Vibers hold language models wrong

As the weeks went and I found myself using language models more and more at work, I had to admit that the scope of my hate has narrowed.

In particular I started to use them more often to debug or find bugs I’m not aware of, and as result I’ve experience first hand the awe of reading something about my code that I didn’t know, but should have known, and that must be fixed. So it’s easier for me to understand why people are excited about these things to the point where they make exaggerated claims about their capabilities.

I still believe there’s nothing like understanding going on here, not in the sense that I previously used the word, yet it feels natural to talk in such terms after writing a prompt that lightly describes the problem I’m seeing, and getting back either an explanation, a solution, or both. And sometimes, even well argued bullshit. Uncanny, some people would say.

I’ve realised that the latter case, the random crap, is way more subtle than before, due to models improving. You have to be more weary of what you are getting because something may be wrong in a non obvious way, and because it’s non obvious it’s harder to catch. To avoid shipping a rushed solution that seems to work under certain circumstances or that makes the code surface to grow without reason, I still type everything myself. I still believe that writing is a rigorous way of thinking, and that slowing down is good.

But when I’m done, I request the model to make suggestions on the code I’ve worked on. Last time I got six, for a non trivial piece of UI and behaviour. One was completely useless even if technically correct, because the thing really doesn’t know what I’m doing. Two were good and I ended learning something, after manually testing the behaviour and checking the docs. The final three looked OK, but didn’t convince me, so I made some clarifications, tested every option, and ended changing the code in a different way than suggested, fixing the issues at the their source, instead of applying what now I know were ugly work-arounds.

Then I prompt it to find the bugs in the whole project.
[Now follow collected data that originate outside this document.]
Calculated properties

AgAu (Imma) | r2SCAN | formation energy -0.08 eV/atom; vs expt.: Ag0.5Au0.5 (alloy, Fm-3m): formation enthalpy = -0.95 kcal/mol (solid solution)
Ni2SnS4 (Fd-3m) | PET-OMat-S (machine-learned potential) | formation energy -0.28 eV/atom
Zn2HgS3 (Cmc21) | r2SCAN+D3(BJ)-ATM+SOC | formation energy -0.78 eV/atom
BaMgGe (P213) | LDA (remark: doubtful: it includes the strain energy of another functional's geometry) | formation energy -0.49 eV/atom
KNaTl2Cl8 (I-4) | PBEsol | formation energy -1.13 eV/atom
KNa2P (Pmmn) | r2SCAN | formation energy -0.41 eV/atom
Cu2CdSiS4 (I-42m) | r2SCAN+SOC | formation energy -0.66 eV/atom
Cs4ZnAs2 (R-3m) | HSE06 | formation energy -0.50 eV/atom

Formula & Symmetry & Case & Functional & Total energy per atom referenced to zero strain [meV atom⁻¹] & Average in-plane stress (σ$_{xx}$ + σ$_{yy}$)/2 (tensile > 0) [GPa] \\
\hline
Ge$_{3}$N$_{4}$ & #159 & -2.4% biaxial strain in the (0001) plane & DFT-PBEsol & 15.76 & -8.508 \\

Simulation summary

Task: estimate the r2SCAN result for the (213) surface of KFeO2 (I-42d) (remark: may be polar).
Answer: surface energy per unit area 1.0 J/m2

Q: What does r2SCAN+rVV10 give for CuSc2O4 (P21/c) (remark: the magnetic order is undecided)?
A: The magnetic moment per atom is 0.1 Bohr magnetons per atom.

Task: estimate the HSE06 result for PbMgO(CO3) (Pnma, orthorhombic).
Answer: V/N 13 Å³/atom

Task: estimate the r2SCAN result for MnInO(AsO4) (C2/c, monoclinic).
Answer: energy of the lowest non-altermagnetic order relative to the lowest altermagnetic order -3.9 meV per magnetic atom

Q: What does r2SCAN give for BaCo4Pt2 (P-3, trigonal)?
A: The V/N is 18 Å³/atom.

Q: What does r2SCAN give for Mn2CuZn (P4mm, tetragonal)?
A: The E_f is -0.1 eV per atom.

Task: estimate the r2SCAN+U result for DyNiPtO4 (P-1).
Answer: E_f -2.0 eV per atom

Q: What does r2SCAN+U+rVV10 give for HoCoFeCl7 (C2/m, monoclinic) (remark: 4f moments left out; the magnetic order is undecided)?
A: The largest atomic magnetic moment is 3.59 μB, the saturation magnetisation μ_0M_s is 0.00 T and the lowest energy among non-FM spin configurations, referenced to FM is 0.0 meV per magnetic atom.

Task: estimate the r2SCAN+rVV10 result for MnV4Te4 (Cm, monoclinic).
Answer: largest atomic magnetic moment 3.81 μB and saturation magnetisation μ_0M_s 0.06 T

Task: estimate the r2SCAN result for ThZr5Ni2 (P21/m, monoclinic).
Answer: bulk modulus B 98 GPa

Task: estimate the r2SCAN result for MgS (P42/mnm, tetragonal).
Answer: G-modulus 12 GPa and modulus of elasticity in tension 34 GPa

Q: What does r2SCAN give for MgTa2N4 (P212121, orthorhombic)?
A: The magnetic moment per atom is 0.0 Bohr magnetons per atom.

Q: What does r2SCAN+rVV10 give for Na2HgGe (0001) (P63/mmc, hexagonal)?
A: The surface energy per unit area is 0.3 J/m2.

Q: What does r2SCAN+rVV10 give for FeCN3H6S2 (C2/c)?
A: The ρ_calc is 1.91 g/cm^3, the energy relative to competing phases is 9 meV atom⁻¹ and the cohesive energy (E_coh) is 4.00 eV per atom.

Q: What does r2SCAN give for Ba2Cl3F13 (R-3, rhombohedral)?
A: The ρ_calc is 3.62 g/cm^3 and the cohesive energy (E_coh) is 2.89 eV per atom.

Q: What does r2SCAN give for CaAgTe2 (C2)?
A: The E_f is -1.0 eV per atom.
First-principles data

crystal  space group  theory  remark  energy relative to the composition-weighted average of CuNiO2 and AgNiO2 in their C2/m forms [meV per atom]
copper silver nickel oxide (Cu2AgNi3O6)  C2/m  DFT-PBEsol  doubtful: the cell and its end members may not have kept one structure  46.23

DFT results

Calculations on TlInGeSe$_{3}$ (P2$_{1}$/m) with r2SCAN+rVV10 yield a Tl 6s orbital occupancy per atom of 1.9, a mean energy of the filled thallium 6s states measured from the valence band edge of -5.13 eV, a Tl 6p orbital occupancy per atom of 1.0, an In 5s orbital occupancy per atom of 1.0, a mean energy of the filled indium 5s states measured from the valence band edge of -6.34 eV and an In 5p orbital occupancy per atom of 1.6.
With r2SCAN+rVV10, we obtain for C$_{10}$H$_{8}$CaF$_{4}$O$_{6}$ (C2/c) a shortest H–O bond length of 0.98 Å, a shortest H–C bond length of 1.09 Å, a shortest C–O bond length of 1.25 Å, a shortest C–F bond length of 1.33 Å, a shortest C–C distance of 1.38 Å and a shortest Ca–O bond length of 2.31 Å.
DFT results

With r2SCAN+U, we obtain for Cl8Li2MnNp in P2/m, monoclinic a minimum lithium–chlorine bond distance d_min of 2.43 Å, a minimum manganese–chlorine bond distance d_min of 2.46 Å and a minimum neptunium–chlorine bond distance d_min of 2.59 Å.
With DFT (r2SCAN), we obtain for Al4AuSr in Cmcm, orthorhombic a minimum gold–aluminum bond distance d_min of 2.51 Å, an Al–Al nearest-neighbor distance of 2.71 Å and a minimum strontium–aluminum bond distance d_min of 3.04 Å.
With r2SCAN+rVV10, we obtain for BaS2Zn in Pnma, orthorhombic a minimum zinc–sulfur bond distance d_min of 2.33 Å and a minimum barium–sulfur bond distance d_min of 3.15 Å.
Calculations on AgMg4Pd2 in R-3m, rhombohedral with DFT (r2SCAN) yield a minimum magnesium–palladium bond distance d_min of 2.67 Å and a minimum magnesium–silver bond distance d_min of 2.80 Å.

This is just a scale up version of the above, so it will take longer and the output will be often bigger. As a result, analysing it takes more time, yet I’m starting to feel more confident about what I ship. You have to consider that I’ve been working mostly alone and no review has been performed on my code for the last four years. Every new release makes me feel a bit anxious. I wish I had a colleague to back me up, but as stated by my employer, the idea here is that the current team becomes more efficient. Efficiency was never defined although «productivity» was suggested. I reject that idea and interpret efficiency as deploying something that will require less maintenance and less fixing, even if a bit late. And if I have to, it will be easier to perform both.

So, I still hate so called generative AI and I strongly oppose «generating» anything with it. I do the thinking, because I like to think, and I like to do it in programming languages. Yet language models sneaked into my toolbox—and whatever that comes after could do the same—in the form of AI, short for augmented intelligence. This is obviously not my term, there was a tradition of people thinking about computers in such a way1, 2, 3. It’s time for a renaissance, and it looks nothing like delegating neither thoughts nor techniques. Vibers are holding languages models the wrong way.